Intel’s Core i5-13400 Desktop CPU has been tested by Jawara, an Indonesian tech publication, and shows up to a 30% improvement over its predecessor. According to recent reports, certain Asian stores have already begun selling the Intel 13th Gen Non-K CPUs ahead of their January launch.
The CPUs will be joined by a new B760 motherboard selection when they are released on January 3rd. While this isn’t the first time we’ve seen benchmarks for this particular chip, it is the first time a retail chip has been leaked.

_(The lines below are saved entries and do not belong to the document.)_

Machine-learning estimates (not calculations)

| Compound | Symmetry | System | Method | Remark | Result |
|---|---|---|---|---|---|
| In₀.₂₅Al₀.₅Ga₀.₂₅As₀.₆₂₅Sb₀.₃₇₅/In₀.₉₃₇₅Ga₀.₀₆₂₅As₀.₅P₀.₅ interface, coherently strained to (001)-oriented AlP₀.₄₃₇₅Sb₀.₅₆₂₅ | - | - | ML-HSE06 + SOC | this method failed a lab check | valence band offset ΔEv (positive if lower in In₀.₉₃₇₅Ga₀.₀₆₂₅As₀.₅P₀.₅) 0.32 eV |
| GaTe (gallium monotelluride) | Fm3̄m, No. 225 | Ga and Te on each other's sites, charge: 0 | ML-r²SCAN+rVV10 | - | formation energy of a pair of neighbouring anti-site defects 1.17 eV |
| Nb12O29 | C2/m | (20-1) surface | ML-DFT (r2SCAN) | - | surface energy 0.83 J m⁻² |
| Mg3CdPt2O8 | F-43m | - | ML-DFT (r2SCAN) | without LO-TO splitting | highest phonon wavenumber at q = 0 (without LO–TO splitting) 664 1/cm |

# Properties predicted by machine learning for materials that may not exist (not simulated directly)

tetragonal Ta-Ti-Ga-Ru compound Ta₁₂TiGa₂Ru₃ [I422]
functional: ML-r²SCAN
highest plasma frequency: 3.2 eV

PdPtSbTe [R-3m]
functional: ML-r²SCAN
highest plasma frequency: 5.9 eV

rhombohedral scandium palladium carbide Sc₂PdC₂ [R3̄m]
functional: ML-r²SCAN
highest plasma frequency: 3.8 eV

Mg5Au6Zn [Immm]
functional: ML-r²SCAN
highest plasma frequency: 8.1 eV

orthorhombic DyAl₅Cu₄Mo₈Ir₁₀ [Pmm2]
functional: ML-r²SCAN
highest plasma frequency: 3.6 eV

hexagonal La-Au-Sn compound La₆AuSn₂ [P6̄2m]
functional: ML-r2SCAN+rVV10
highest plasma frequency: 2.4 eV

tetragonal Ba-Ti-Nb-Ga compound Ba₃Ti₂NbGa₆ [P4/mmm]
functional: ML-r²SCAN
highest plasma frequency: 3.2 eV

tetragonal Ba₃₆Si₈Ni₆Pd₅Au₁₈ [I4/mmm]
functional: ML-r²SCAN
highest plasma frequency: 1.8 eV

tetragonal AgCeSbO [P4/nmm]
functional: ML-r²SCAN
highest plasma frequency: 1.9 eV

orthorhombic Ag₃SbSe₄ [Pmn2₁]
functional: ML-r2SCAN+rVV10
highest plasma frequency: 0.4 eV

monoclinic copper rhodium sulfide CuRhS₄ [P2₁/c]
functional: ML-r²SCAN
highest plasma frequency: 2.4 eV

orthorhombic CuScGeTe₃ [Cmcm]
functional: ML-r2SCAN+rVV10
highest plasma frequency: 1.8 eV

orthorhombic Mg-Zr-Sc-Ag compound Mg₈Zr₃Sc₁₆Ag₆ [Fmmm]
functional: ML-r²SCAN
highest plasma frequency: 2.0 eV

tetragonal YBi₂Mg₂O₄Os₂ [I4/mmm]
functional: ML-r²SCAN
highest plasma frequency: 4.3 eV

orthorhombic Ni-Pd-Au-Zn compound NiPdAuZn [Pmmm]
functional: ML-r²SCAN
highest plasma frequency: 5.2 eV

SrCaMg2Au4 [R-3m]
functional: ML-r²SCAN
highest plasma frequency: 6.2 eV

tetragonal Y-Zr-Sc-Al compound Y₅Zr₄Sc₅Al₂ [I4/mmm]
functional: ML-r²SCAN
highest plasma frequency: 2.3 eV

monoclinic lanthanum scandium sulfide La₄Sc₁₁S₂₂ [C2/m]
functional: ML-r²SCAN
highest plasma frequency: 2.0 eV

rhombohedral Ni-Zr-Cu-Ti compound NiZr₂Cu₄Ti₄ [R3̄m]
functional: ML-r²SCAN
highest plasma frequency: 2.3 eV

tetragonal La-Ga-Pt compound LaGaPt₂ [P4/nmm]
functional: ML-r2SCAN+rVV10
highest plasma frequency: 4.9 eV

tetragonal cerium nickel boride CeNiB₄ [I4/mmm]
functional: ML-r²SCAN
highest plasma frequency: 2.1 eV

rhombohedral yttrium aluminum silicide YAl₃Si₃ [R3̄]
functional: ML-r²SCAN
highest plasma frequency: 2.1 eV

hexagonal Ag-W-Zn compound Ag₂WZn₆ [P6/mmm]
functional: ML-r²SCAN
highest plasma frequency: 5.6 eV

orthorhombic holmium aluminum germanide Ho₂AlGe₂ [Immm]
functional: ML-r²SCAN
highest plasma frequency: 5.5 eV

The Intel Core i5-13400 CPU has six P-cores and four E-cores, for a total of ten cores and sixteen threads. The basic clock speed of the CPU is 2.5 GHz, with a boost clock speed of 4.1 GHz across all cores and 4.6 GHz on a single core. The CPU has 28 MB of L3 cache and a PL1 TDP of 65W and a PL2 TDP of roughly 120W. Given its performance boost and roughly $200 US price, the CPU should be a big seller in the budget market, where Intel’s 12th Gen series already dominates.
In terms of performance, the Intel Core i5-13400 was pitted against the Core i5-12400 in a series of short tests.
An ASRock B660M PG Riptide motherboard and 16 GB of DDR4-3600 memory were used in the testing. The Core i5-13400 CPU outperforms the i5-12400 by 6% in Cinebench R23 single-thread, and by 30% in multi-threaded tests. In Blender and Adobe Premier, the CPU also sends up to 22% faster.
The power and temperature figures are the most essential. In Cinebench R23 Multi-threaded testing, the Intel Core i5-13400 consumed 30% more power than the Core i5-12400 (86W vs 66W) while maintaining temperatures around the 60C mark, which is very fantastic to see. Again, the Core i5-13400 shouldn’t significantly increase wattage statistics in gaming, and those should be lower than the 30% increase shown in multi-threaded benchmarks like Cinebench R23.